The veteran artist Tim Storrier has won the $75,000 Archibald Prize for his self-portrait – as an invisible man without a face.
But a closer look at the veteran artist's surreal canvas shows his face sketched on a piece of paper floating in the breeze behind him.
His dog, Smudge, who is depicted on top of his rucksack, nearly stole the spotlight when it was brought up on a lead to be embraced by Storrier on the winner's podium at the Art Gallery of NSW.
"You could accurately say I have won the prize for a portrait of a dog," Storrier acknowledged after his fanciful "Histrionic wayfarer (after Bosch)" took out the $75,000 first prize in Australia's oldest portrait competition.
As Smudge grabbed the limelight, Storrier said: "WC Fields was right - don't go on stage with children or dogs because they will steal the show.

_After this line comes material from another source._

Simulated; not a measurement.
{"series": "Ions by the loss of Cl from TiClₙ(NH3), in the gas", "what_changes": "the number of Cl ligands, n", "about": "These values are gathered from the members' own records, and the series may have further members that aren't given here. A pair of members is compared in the methods that have both. The methods disagree on it if two put it in opposite orders, each by more than any stated margin, and it's otherwise too close to tell if one is within that margin. Signs are counted likewise. A percentage is null where the mean size is within the margin. Agreement between methods doesn't show that they're right.", "quantities": [{"quantity": "the threshold at 0 K of dissociative attachment, with the electron on what is lost, in eV", "methods_and_checks": ["A threshold is the least energy that an electron has to bring for the parts at rest, with no barrier or resonance calculated, and a negative one means that the step gives out energy. Single points in PySCF, in a triple-zeta basis with diffuse functions (quadruple zeta for CCSD(T)), on ωB97X-D3(BJ) structures, with a shared spin–orbit shift and, unless the value is vertical, zero-point energy. A member may never have been made. Thresholds of attachment aren't checked against measurements."], "members": [{"member": "e⁻ + TiCl(NH3) → Ti(NH3) + Cl⁻", "note": "The doublet of TiCl(NH3) lies too close to its quartet to be sure of its spin.", "ωB97M-V": 1.15, "PBE0-D3(BJ)": 1.51, "r²SCAN-D4": 1.75, "B2GP-PLYP-D3(BJ)": 1.25, "CCSD(T)": 1.15}, {"member": "e⁻ + TiCl2(NH3) → TiCl(NH3) + Cl⁻", "note": "The doublet of TiCl(NH3) lies too close to its quartet to be sure of its spin.", "ωB97M-V": 1.67, "PBE0-D3(BJ)": 1.59, "r²SCAN-D4": 1.54, "B2GP-PLYP-D3(BJ)": 1.7, "CCSD(T)": 1.83}, {"member": "e⁻ + TiCl3(NH3) → TiCl2(NH3) + Cl⁻", "ωB97M-V": 0.83, "PBE0-D3(BJ)": 0.92, "r²SCAN-D4": 1.03, "B2GP-PLYP-D3(BJ)": 0.99, "CCSD(T)": 1.06}, {"member": "e⁻ + TiCl4(NH3) → TiCl3(NH3) + Cl⁻", "ωB97M-V": -0.6, "PBE0-D3(BJ)": -0.33, "r²SCAN-D4": 0.07, "B2GP-PLYP-D3(BJ)": -0.12}], "agreement": {"margin": 0.05, "all methods": {"on_each_member's_sign": {"agree": 3, "disagree": 1}, "on_each_pair's_order": {"agree": 5, "disagree": 1}}, "PBE0-D3(BJ) against ωB97M-V": {"on_each_member's_sign": {"agree": 4, "disagree": 0}, "on_each_pair's_order": {"agree": 6, "disagree": 0}, "mean_difference": 0.16, "mean_absolute_difference_as_percent_of_the_mean_size": 18.8, "mean_absolute_difference_in_changes_between_members_as_percent_of_their_mean_size": 21.0}, "r²SCAN-D4 against ωB97M-V": {"on_each_member's_sign": {"agree": 3, "disagree": 1}, "on_each_pair's_order": {"agree": 5, "disagree": 1}, "mean_difference": 0.335, "mean_absolute_difference_as_percent_of_the_mean_size": 37.6, "mean_absolute_difference_in_changes_between_members_as_percent_of_their_mean_size": 39.3}, "B2GP-PLYP-D3(BJ) against ωB97M-V": {"on_each_member's_sign": {"agree": 4, "disagree": 0}, "on_each_pair's_order": {"agree": 6, "disagree": 0}, "mean_difference": 0.193, "mean_absolute_difference_as_percent_of_the_mean_size": 18.1, "mean_absolute_difference_in_changes_between_members_as_percent_of_their_mean_size": 19.8}, "CCSD(T) against ωB97M-V": {"on_each_member's_sign": {"agree": 3, "disagree": 0}, "on_each_pair's_order": {"agree": 3, "disagree": 0}, "mean_difference": 0.13, "mean_absolute_difference_as_percent_of_the_mean_size": 10.7, "mean_absolute_difference_in_changes_between_members_as_percent_of_their_mean_size": 27.4}}}, {"quantity": "the threshold at 0 K of dissociative ionisation, in eV", "methods_and_checks": ["A threshold is the least energy that an electron has to bring for the parts at rest, with no barrier or resonance calculated, and a negative one means that the step gives out energy. Single points in PySCF, in a triple-zeta basis with diffuse functions (quadruple zeta for CCSD(T)), on ωB97X-D3(BJ) structures, with a shared spin–orbit shift and, unless the value is vertical, zero-point energy. A member may never have been made. The check that follows covers only the members that are marked as within it. On 16 measured thresholds of dissociative ionisation (of halomethanes, three hydrides and three carbonyls), ωB97M-V is off by a mean of 0.25 eV (2.1%), which passes the limit of 3% that was set beforehand, as do its trends."], "members": [{"member": "e⁻ + TiCl(NH3) → Ti(NH3)⁺ + Cl + 2 e⁻", "note": "The doublet of TiCl(NH3) lies too close to its quartet to be sure of its spin.", "ωB97M-V": 10.01, "PBE0-D3(BJ)": 10.12, "r²SCAN-D4": 10.25, "B2GP-PLYP-D3(BJ)": 10.06, "CCSD(T)": 10.14}, {"member": "e⁻ + TiCl2(NH3) → TiCl(NH3)⁺ + Cl + 2 e⁻", "ωB97M-V": 10.98, "PBE0-D3(BJ)": 10.99, "r²SCAN-D4": 11.06, "B2GP-PLYP-D3(BJ)": 11.0, "CCSD(T)": 11.09}, {"member": "e⁻ + TiCl3(NH3) → TiCl2(NH3)⁺ + Cl + 2 e⁻", "ωB97M-V": 11.29, "PBE0-D3(BJ)": 11.24, "r²SCAN-D4": 11.25, "B2GP-PLYP-D3(BJ)": 11.27, "CCSD(T)": 11.34}, {"member": "e⁻ + TiCl4(NH3) → TiCl3(NH3)⁺ + Cl + 2 e⁻", "ωB97M-V": 10.59, "PBE0-D3(BJ)": 10.57, "r²SCAN-D4": 10.64, "B2GP-PLYP-D3(BJ)": 10.56}], "agreement": {"margin": 0.05, "all methods": {"on_each_member's_sign": {"agree": 4, "disagree": 0}, "on_each_pair's_order": {"agree": 6, "disagree": 0}}, "PBE0-D3(BJ) against ωB97M-V": {"on_each_member's_sign": {"agree": 4, "disagree": 0}, "on_each_pair's_order": {"agree": 6, "disagree": 0}, "mean_difference": 0.0125, "mean_absolute_difference_as_percent_of_the_mean_size": 0.4, "mean_absolute_difference_in_changes_between_members_as_percent_of_their_mean_size": 12.1}, "r²SCAN-D4 against ωB97M-V": {"on_each_member's_sign": {"agree": 4, "disagree": 0}, "on_each_pair's_order": {"agree": 6, "disagree": 0}, "mean_difference": 0.0825, "mean_absolute_difference_as_percent_of_the_mean_size": 1.0, "mean_absolute_difference_in_changes_between_members_as_percent_of_their_mean_size": 20.6}, "B2GP-PLYP-D3(BJ) against ωB97M-V": {"on_each_member's_sign": {"agree": 4, "disagree": 0}, "on_each_pair's_order": {"agree": 6, "disagree": 0}, "mean_difference": 0.005, "mean_absolute_difference_as_percent_of_the_mean_size": 0.3, "mean_absolute_difference_in_changes_between_members_as_percent_of_their_mean_size": 6.6}, "CCSD(T) against ωB97M-V": {"on_each_member's_sign": {"agree": 3, "disagree": 0}, "on_each_pair's_order": {"agree": 3, "disagree": 0}, "mean_difference": 0.0967, "mean_absolute_difference_as_percent_of_the_mean_size": 0.9, "mean_absolute_difference_in_changes_between_members_as_percent_of_their_mean_size": 6.3}}}, {"quantity": "the threshold at 0 K of dissociative attachment, with the electron on what remains, in eV", "methods_and_checks": ["A threshold is the least energy that an electron has to bring for the parts at rest, with no barrier or resonance calculated, and a negative one means that the step gives out energy. Single points in PySCF, in a triple-zeta basis with diffuse functions (quadruple zeta for CCSD(T)), on ωB97X-D3(BJ) structures, with a shared spin–orbit shift and, unless the value is vertical, zero-point energy. A member may never have been made. Thresholds of attachment aren't checked against measurements."], "members": [{"member": "e⁻ + TiCl2(NH3) → TiCl(NH3)⁻ + Cl", "note": "In ωB97M-V, TiCl(NH3)⁻ is a mixture of spins (⟨S²⟩ is 2.20, against 2.00 for a pure triplet), and no energy is corrected for that.", "ωB97M-V": 4.57, "PBE0-D3(BJ)": 4.47, "r²SCAN-D4": 4.5, "B2GP-PLYP-D3(BJ)": 4.57, "CCSD(T)": 4.55}, {"member": "e⁻ + TiCl3(NH3) → TiCl2(NH3)⁻ + Cl", "note": "The quartet of TiCl2(NH3)⁻ lies too close to its doublet to be sure of its spin. In ωB97M-V, TiCl2(NH3)⁻ is a mixture of spins (⟨S²⟩ is 1.50, against 0.75 for a pure doublet), and no energy is corrected for that.", "ωB97M-V": 3.97, "PBE0-D3(BJ)": 3.95, "r²SCAN-D4": 4.1, "B2GP-PLYP-D3(BJ)": 4.07, "CCSD(T)": 4.08}, {"member": "e⁻ + TiCl4(NH3) → TiCl3(NH3)⁻ + Cl", "note": "ωB97M-V lies 0.39 eV outside the other functionals' range for this value, so the main value is unsure. In smaller compounds of transition metals where it did so, CCSD(T) usually lay towards the others.", "ωB97M-V": 1.42, "PBE0-D3(BJ)": 1.82, "r²SCAN-D4": 2.43, "B2GP-PLYP-D3(BJ)": 2.0}], "agreement": {"margin": 0.05, "all methods": {"on_each_member's_sign": {"agree": 3, "disagree": 0}, "on_each_pair's_order": {"agree": 3, "disagree": 0}}, "PBE0-D3(BJ) against ωB97M-V": {"on_each_member's_sign": {"agree": 3, "disagree": 0}, "on_each_pair's_order": {"agree": 3, "disagree": 0}, "mean_difference": 0.0933, "mean_absolute_difference_as_percent_of_the_mean_size": 5.2, "mean_absolute_difference_in_changes_between_members_as_percent_of_their_mean_size": 15.9}, "r²SCAN-D4 against ωB97M-V": {"on_each_member's_sign": {"agree": 3, "disagree": 0}, "on_each_pair's_order": {"agree": 3, "disagree": 0}, "mean_difference": 0.357, "mean_absolute_difference_as_percent_of_the_mean_size": 12.1, "mean_absolute_difference_in_changes_between_members_as_percent_of_their_mean_size": 34.3}, "B2GP-PLYP-D3(BJ) against ωB97M-V": {"on_each_member's_sign": {"agree": 3, "disagree": 0}, "on_each_pair's_order": {"agree": 3, "disagree": 0}, "mean_difference": 0.227, "mean_absolute_difference_as_percent_of_the_mean_size": 6.8, "mean_absolute_difference_in_changes_between_members_as_percent_of_their_mean_size": 18.4}, "CCSD(T) against ωB97M-V": {"on_each_member's_sign": {"agree": 2, "disagree": 0}, "on_each_pair's_order": {"agree": 1, "disagree": 0}, "mean_difference": 0.045, "mean_absolute_difference_as_percent_of_the_mean_size": 1.5, "mean_absolute_difference_in_changes_between_members_as_percent_of_their_mean_size": 21.7}}}]}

"You are proving that right now," he told a media throng at the NSW Art Gallery. Smudge appears in the painting atop a bulging backpack carried by a pith-helmeted adventurer wearing sunglasses, but without a visage.
The dog is seen in profile looking at a small piece of paper floating in the sky, which on close inspection does contain a scribbled drawing of the artist.
The work is based on a 500-year-old work by Hieronymus Bosch which hangs in Rotterdam. "It's about the road less taken, the prodigal son returning," Storrier explained.
"It's a dilemma. It's a mythical figure at a fork in the road, making a decision between right and wrong. "The dog is the ever-present companion of the traveller.
"Smudge is the critic and guide of the whole enterprise."
It was a case of third time lucky for Storrier, a 52-year-old Sydney-born artist who now lives in Bathurst and whose first entry in a similar faceless style was rejected, before his second attempt made the final cut last year.
His faceless portrait solved at least one artistic dilemma.
"(American artist) John Singer Sargent said famously the portrait is a painting with something wrong with the mouth, so I thought I would try to avoid that," Storrier said.
"And I don't particularly want to paint my own face."
Smudge was difficult to paint, he said, because she kept turning her head.
But dogs were great companions for artists and writers who work on their own.
"They are ever loyal and never critical, which can be very useful considering what happens to a lot of artists' work," he said. "I was initially reluctant to put the dog in, because it's a bit like a cheap trick.
"But it's emotionally accurate from my point of view, and therefore quite relevant."
One of the other 41 finalists also featured a dog - the four-legged star of the film "Red Dog" which was painted in former winner Adam Cullen's "Nelson And Koko".
Storrier is an acclaimed artist who was awarded an Order of Australia for services to art in 1994, and whose work hangs in the NSW Art Gallery, the National Gallery and abroad.
He has twice won the Archibald's sister prize the Sulman, the first time in 1968 as a 19-year-old, the youngest winner ever.
Storrier said his victory would make him the "most unpopular artist in the country, at least among other artists, because you don't enter these competitions to lose them".